ISLAMABAD (July 11 2006): Prime Minister Shaukat Aziz has expressed displeasure over the performance of Commerce Ministry, particularly with regard to slow exports growth. Presiding over a meeting on Trade Policy 2006-07, scheduled now to be announced on July 17, the Prime Minister directed that stress should be laid on target markets to achieve the next year's target, sources said.

The Trade Policy was to be unveiled on July 19, but the date has been revised on the request of Commerce Minister who would be going abroad to attend a conference. Sources said that neither the export target for the next fiscal nor any specific proposal to enhance exports was discussed at the meeting.

"What was discussed were old proposals like 'Skill Development Board', role of Export Promotion Bureau, exhibitions and establishment of warehouses abroad," they said.

However, an official press release issued by Prime Minister House said that a meeting under the chairmanship of Prime Minister was held which conducted an in-depth review of the trade policy 2006-07.

Secretary, Commerce, Syed Asif Shah, made a detailed presentation on various aspects of the trade policy, and the participants gave several suggestions and provided their feedback on specific issues, but there was nothing new to mention, sources added.

This was the first meeting to formulate and finalise the trade policy. Several more meetings will be held before it is announced.
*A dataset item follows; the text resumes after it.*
crystal; symmetry; case; theory; remark; result; observed
tetragonal ScLi₂Sb; P4/mmm; -; rev-vdW-DF2; -; "density of states within about 0.2 eV of the Fermi level 0.339 states/eV per atom; mean Fermi velocity 3.886 10⁵ m/s"; -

The review process will go on until the trade policy is approved by the Federal Cabinet on July 17.

The meeting was attended, among others, by Humayun Akhtar, Minister for Commerce, Jahangir Khan Tareen, Minister for Industries, Sikandar Hayat Khan Bosan, Minister for Food and Agriculture, Muhammad Nasir Khan, Minister for Health, Mushtaq Ali Cheema, Minister for Textile Industry, Dr Salman Shah, Adviser to PM on Finance, Dr Shamshad Akhtar, Governor, State Bank, Dr Akram Sheikh, Deputy Chairman Planning Commission, Waseem Haqqie, Chairman, Engineering Development Board (EDB), Tariq Ikram, Chairman, Export Promotion Bureau (EPB), Secretary-General Finance, Secretary Health, Secretary Industries and senior officials.